For these reasons, I would suggest that a more productive path would be to focus on the general problem of how to integrate more complex grid types (H3, S2, various other meshes, vector geometries) with Xarray from an API design point of view.

Since I’ll be at the sprint, I’ll be happy to share my experience working on Python bindings for S2 and also having been working a lot on Xarray indexes in Xarray itself but also in packages like xvec.

I think that a good and reasonable goal for the sprint would be to come up with an xarray-dggs package that would provide a very basic set of features (similarly to xvec):

  • A few Xarray custom indexes that could be built from lat/lon data (or directly from DGGS cell indices) and that would enable data selection using .sel()
    • For HealPIX, the healpy Python package seems to already have the functionality needed, as shown here and from @tinaok’s results. I have not checked if the Python bindings are vectorized, though.

--- Problem ---
Using the text on Xarray and complex grid types, give short answers to these:
(a) Python bindings for what does the writer mention having worked on?
(b) What package does the writer propose coming up with as a goal for the sprint?
(c) Which Python package seems to already have the functionality needed for HealPIX?

--- Records ---
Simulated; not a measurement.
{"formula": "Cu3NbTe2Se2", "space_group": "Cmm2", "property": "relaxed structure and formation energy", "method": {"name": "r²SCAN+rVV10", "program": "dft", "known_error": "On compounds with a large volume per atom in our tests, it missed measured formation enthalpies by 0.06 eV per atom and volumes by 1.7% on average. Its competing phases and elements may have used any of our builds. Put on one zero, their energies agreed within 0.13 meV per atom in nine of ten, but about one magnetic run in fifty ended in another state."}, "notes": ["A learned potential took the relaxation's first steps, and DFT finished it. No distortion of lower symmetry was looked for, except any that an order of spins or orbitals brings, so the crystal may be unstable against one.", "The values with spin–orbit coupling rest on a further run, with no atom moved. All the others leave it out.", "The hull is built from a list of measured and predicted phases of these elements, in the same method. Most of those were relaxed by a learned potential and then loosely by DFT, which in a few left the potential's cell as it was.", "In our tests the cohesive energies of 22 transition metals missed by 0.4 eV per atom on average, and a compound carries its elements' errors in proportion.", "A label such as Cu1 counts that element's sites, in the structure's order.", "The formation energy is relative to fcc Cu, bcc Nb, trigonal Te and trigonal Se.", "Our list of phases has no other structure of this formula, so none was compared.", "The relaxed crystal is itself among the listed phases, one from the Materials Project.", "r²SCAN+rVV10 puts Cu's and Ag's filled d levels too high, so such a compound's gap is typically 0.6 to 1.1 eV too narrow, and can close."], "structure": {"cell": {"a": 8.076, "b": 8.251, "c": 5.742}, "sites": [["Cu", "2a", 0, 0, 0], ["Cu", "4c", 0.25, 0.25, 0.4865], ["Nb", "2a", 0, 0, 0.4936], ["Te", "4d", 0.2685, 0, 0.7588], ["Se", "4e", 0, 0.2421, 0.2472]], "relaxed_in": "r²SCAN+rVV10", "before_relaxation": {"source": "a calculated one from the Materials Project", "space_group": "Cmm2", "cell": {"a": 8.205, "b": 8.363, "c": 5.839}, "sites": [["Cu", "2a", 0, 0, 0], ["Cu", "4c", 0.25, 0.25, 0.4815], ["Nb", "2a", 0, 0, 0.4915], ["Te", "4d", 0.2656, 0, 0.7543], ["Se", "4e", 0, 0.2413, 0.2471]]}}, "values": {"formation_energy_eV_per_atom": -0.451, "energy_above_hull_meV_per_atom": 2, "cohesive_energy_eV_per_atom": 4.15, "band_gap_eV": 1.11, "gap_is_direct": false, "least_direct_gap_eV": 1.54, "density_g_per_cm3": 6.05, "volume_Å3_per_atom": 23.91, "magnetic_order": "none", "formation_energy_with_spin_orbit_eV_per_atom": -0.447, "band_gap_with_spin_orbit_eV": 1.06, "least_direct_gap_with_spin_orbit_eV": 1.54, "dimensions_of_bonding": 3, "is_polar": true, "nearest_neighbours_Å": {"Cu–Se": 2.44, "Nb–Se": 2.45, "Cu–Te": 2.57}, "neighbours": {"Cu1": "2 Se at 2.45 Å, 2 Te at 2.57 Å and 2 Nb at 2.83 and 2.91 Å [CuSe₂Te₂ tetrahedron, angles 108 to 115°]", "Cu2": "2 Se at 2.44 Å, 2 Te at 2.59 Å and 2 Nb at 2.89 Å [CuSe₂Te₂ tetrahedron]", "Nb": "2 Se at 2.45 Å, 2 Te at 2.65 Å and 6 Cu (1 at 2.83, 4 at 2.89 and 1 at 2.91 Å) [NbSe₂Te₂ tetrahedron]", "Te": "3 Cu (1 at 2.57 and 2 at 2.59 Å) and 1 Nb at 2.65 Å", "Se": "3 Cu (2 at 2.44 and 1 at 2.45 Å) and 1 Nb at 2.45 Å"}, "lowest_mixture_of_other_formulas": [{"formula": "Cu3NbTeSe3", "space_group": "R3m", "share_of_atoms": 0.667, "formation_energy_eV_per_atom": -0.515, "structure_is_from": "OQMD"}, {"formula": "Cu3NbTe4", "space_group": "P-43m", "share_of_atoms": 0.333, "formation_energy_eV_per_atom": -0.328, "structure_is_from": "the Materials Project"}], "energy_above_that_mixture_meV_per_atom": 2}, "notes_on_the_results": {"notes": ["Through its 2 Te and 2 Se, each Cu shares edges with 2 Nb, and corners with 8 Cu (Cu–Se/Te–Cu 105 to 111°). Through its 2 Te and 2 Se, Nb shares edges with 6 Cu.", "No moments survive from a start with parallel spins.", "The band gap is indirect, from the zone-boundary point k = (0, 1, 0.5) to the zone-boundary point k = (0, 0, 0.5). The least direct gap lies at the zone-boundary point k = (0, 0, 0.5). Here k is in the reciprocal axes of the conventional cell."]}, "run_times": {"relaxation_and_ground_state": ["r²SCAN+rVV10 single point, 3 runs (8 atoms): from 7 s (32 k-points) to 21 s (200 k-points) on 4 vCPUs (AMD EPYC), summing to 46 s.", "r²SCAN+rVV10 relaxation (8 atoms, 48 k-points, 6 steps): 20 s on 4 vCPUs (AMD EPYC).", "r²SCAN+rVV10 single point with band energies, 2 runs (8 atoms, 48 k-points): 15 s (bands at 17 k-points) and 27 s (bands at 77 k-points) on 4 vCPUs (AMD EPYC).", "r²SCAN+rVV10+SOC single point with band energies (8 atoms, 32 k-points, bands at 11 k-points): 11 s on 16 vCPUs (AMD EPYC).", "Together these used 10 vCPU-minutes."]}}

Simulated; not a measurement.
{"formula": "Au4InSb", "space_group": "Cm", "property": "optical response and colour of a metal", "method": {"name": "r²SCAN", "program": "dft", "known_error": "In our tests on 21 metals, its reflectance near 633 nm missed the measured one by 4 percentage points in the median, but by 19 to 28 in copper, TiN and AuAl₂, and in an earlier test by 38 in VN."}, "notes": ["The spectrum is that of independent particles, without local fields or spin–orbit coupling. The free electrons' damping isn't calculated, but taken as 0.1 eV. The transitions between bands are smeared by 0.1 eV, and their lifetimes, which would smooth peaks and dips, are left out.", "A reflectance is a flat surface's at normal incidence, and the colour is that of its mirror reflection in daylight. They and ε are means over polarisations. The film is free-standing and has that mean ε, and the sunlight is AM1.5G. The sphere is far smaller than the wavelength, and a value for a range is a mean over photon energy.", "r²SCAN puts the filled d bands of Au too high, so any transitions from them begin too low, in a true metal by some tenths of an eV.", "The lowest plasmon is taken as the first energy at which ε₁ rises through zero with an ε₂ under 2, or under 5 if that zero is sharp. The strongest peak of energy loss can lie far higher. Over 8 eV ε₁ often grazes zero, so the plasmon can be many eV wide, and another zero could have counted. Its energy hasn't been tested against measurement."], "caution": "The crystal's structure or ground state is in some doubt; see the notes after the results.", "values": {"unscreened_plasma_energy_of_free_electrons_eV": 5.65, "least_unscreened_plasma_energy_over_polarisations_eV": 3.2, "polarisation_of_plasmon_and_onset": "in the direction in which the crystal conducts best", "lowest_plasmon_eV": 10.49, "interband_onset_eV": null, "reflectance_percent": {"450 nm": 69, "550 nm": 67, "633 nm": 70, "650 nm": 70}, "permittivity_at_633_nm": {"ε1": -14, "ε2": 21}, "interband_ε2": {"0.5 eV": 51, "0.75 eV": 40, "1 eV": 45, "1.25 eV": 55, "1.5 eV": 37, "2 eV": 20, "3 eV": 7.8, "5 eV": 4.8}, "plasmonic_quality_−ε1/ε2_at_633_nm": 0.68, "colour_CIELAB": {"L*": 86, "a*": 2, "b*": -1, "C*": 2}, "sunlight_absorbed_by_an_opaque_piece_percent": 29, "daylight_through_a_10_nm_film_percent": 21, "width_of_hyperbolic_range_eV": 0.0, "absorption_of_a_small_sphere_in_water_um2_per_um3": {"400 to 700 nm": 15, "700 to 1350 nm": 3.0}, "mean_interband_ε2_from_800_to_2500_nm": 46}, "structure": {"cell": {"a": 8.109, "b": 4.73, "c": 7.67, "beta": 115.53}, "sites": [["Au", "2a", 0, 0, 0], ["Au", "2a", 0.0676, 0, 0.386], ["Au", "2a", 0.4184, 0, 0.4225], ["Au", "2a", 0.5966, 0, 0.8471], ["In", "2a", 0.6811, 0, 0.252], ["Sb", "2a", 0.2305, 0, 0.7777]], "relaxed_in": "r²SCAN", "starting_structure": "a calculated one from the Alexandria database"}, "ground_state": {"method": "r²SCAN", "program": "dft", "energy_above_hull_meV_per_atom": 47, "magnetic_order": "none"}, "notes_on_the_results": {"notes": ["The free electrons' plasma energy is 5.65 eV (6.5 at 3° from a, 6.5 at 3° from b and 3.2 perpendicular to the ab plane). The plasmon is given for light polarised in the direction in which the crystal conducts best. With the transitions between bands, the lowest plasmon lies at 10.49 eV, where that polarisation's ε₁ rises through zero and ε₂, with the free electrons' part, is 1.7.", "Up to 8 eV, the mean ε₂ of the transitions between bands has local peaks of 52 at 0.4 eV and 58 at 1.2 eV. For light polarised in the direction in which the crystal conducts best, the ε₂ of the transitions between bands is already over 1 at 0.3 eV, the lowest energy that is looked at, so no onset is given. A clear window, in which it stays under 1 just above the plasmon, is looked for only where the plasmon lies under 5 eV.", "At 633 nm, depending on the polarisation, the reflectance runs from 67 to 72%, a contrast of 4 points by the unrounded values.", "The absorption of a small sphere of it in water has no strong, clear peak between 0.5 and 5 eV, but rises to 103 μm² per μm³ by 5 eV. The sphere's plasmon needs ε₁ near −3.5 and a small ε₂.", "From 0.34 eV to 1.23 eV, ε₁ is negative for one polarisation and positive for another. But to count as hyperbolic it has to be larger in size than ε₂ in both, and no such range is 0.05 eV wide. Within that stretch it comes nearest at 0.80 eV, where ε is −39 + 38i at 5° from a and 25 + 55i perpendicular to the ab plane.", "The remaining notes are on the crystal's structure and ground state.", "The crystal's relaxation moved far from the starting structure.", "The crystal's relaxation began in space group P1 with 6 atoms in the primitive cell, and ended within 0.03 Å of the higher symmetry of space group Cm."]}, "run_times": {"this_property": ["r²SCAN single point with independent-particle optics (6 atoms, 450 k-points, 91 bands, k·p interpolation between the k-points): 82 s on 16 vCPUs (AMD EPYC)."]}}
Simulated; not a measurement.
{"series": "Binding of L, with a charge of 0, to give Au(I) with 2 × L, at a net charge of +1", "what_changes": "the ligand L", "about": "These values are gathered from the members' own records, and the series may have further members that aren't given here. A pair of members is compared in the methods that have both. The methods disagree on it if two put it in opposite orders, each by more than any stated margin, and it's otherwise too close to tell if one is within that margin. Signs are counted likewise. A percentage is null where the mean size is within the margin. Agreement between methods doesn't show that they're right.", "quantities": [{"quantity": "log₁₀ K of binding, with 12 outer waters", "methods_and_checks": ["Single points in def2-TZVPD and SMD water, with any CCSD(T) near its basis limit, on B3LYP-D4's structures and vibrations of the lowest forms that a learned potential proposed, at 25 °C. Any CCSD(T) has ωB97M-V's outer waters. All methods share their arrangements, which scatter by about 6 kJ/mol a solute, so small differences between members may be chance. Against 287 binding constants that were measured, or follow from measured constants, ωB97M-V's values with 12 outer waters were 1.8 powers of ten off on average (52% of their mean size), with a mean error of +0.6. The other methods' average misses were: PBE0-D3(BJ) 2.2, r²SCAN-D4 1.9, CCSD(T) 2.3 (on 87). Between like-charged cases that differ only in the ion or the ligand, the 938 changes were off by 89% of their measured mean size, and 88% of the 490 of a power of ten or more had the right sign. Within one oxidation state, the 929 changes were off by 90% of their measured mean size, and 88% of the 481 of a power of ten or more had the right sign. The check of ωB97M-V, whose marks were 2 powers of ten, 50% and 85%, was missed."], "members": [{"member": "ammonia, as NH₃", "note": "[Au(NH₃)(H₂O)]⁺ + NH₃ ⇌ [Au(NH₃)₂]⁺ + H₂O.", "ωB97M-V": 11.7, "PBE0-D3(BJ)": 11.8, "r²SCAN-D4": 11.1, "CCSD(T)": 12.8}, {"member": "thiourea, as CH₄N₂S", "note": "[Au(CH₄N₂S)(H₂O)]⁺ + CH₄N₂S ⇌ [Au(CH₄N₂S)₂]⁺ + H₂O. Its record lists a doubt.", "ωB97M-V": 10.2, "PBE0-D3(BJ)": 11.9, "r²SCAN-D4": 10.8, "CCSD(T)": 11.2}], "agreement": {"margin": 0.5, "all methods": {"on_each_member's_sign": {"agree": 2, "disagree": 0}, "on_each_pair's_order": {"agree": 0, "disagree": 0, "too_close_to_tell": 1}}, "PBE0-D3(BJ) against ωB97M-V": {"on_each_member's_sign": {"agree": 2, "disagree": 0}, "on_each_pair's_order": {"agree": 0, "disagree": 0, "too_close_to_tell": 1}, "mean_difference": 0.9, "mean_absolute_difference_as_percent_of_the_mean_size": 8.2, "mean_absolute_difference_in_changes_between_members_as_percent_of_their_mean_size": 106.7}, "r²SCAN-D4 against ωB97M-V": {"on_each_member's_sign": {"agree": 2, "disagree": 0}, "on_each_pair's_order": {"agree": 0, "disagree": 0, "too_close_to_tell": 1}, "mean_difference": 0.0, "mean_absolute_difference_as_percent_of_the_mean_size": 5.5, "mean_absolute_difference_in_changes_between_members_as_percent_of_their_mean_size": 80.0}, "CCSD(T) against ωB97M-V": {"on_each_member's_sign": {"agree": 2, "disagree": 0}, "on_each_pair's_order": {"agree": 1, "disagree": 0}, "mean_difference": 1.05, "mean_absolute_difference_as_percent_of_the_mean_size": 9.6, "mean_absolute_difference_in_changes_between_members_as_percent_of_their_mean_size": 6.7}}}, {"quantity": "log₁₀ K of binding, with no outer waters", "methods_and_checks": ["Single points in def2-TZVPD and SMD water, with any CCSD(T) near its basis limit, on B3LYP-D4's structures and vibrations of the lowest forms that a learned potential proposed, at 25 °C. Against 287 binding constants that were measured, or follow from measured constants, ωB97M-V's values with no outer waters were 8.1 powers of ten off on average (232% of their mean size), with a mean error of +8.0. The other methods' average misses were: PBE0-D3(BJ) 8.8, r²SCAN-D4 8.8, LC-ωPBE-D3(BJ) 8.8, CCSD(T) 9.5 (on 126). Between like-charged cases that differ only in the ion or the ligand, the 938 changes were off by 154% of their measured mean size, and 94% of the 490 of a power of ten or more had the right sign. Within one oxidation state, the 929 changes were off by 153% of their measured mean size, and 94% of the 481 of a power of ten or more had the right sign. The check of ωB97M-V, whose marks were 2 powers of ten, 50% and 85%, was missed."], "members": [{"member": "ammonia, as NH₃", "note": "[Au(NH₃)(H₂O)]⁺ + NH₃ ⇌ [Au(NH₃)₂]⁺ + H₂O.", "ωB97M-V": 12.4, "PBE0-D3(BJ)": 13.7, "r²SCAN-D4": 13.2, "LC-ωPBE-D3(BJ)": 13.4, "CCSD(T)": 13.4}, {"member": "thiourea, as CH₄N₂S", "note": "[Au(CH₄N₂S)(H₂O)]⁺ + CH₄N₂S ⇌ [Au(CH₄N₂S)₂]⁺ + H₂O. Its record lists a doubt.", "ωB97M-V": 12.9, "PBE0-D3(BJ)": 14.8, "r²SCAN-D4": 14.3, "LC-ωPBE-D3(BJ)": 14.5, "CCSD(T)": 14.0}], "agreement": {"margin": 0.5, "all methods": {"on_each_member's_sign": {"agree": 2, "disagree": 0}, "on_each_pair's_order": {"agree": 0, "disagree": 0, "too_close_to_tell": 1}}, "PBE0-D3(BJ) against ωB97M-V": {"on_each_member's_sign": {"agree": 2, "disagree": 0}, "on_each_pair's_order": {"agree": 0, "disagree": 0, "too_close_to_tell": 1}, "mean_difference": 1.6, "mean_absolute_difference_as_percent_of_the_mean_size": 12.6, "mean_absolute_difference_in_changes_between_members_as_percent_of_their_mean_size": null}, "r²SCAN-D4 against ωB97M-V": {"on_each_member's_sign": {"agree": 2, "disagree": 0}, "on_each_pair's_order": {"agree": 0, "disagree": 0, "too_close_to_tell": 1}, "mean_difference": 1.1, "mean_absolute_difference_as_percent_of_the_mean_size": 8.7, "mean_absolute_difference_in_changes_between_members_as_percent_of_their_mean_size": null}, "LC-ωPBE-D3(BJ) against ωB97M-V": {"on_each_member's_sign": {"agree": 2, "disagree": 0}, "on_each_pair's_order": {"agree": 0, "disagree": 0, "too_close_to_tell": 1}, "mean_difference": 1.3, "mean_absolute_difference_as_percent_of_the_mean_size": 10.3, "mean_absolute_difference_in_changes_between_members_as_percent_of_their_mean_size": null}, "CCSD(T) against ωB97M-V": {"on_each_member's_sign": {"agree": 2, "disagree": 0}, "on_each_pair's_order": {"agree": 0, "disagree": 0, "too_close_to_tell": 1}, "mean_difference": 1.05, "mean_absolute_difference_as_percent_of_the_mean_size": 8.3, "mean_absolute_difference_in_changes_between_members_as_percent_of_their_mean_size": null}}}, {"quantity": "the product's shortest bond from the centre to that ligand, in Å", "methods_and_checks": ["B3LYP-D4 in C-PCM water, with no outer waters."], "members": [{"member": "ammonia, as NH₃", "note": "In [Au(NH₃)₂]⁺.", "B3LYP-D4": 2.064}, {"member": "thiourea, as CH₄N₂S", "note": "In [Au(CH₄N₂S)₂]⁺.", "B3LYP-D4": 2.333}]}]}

--- Answer to this problem ---
(a) S2
(b) xarray-dggs
(c) healpy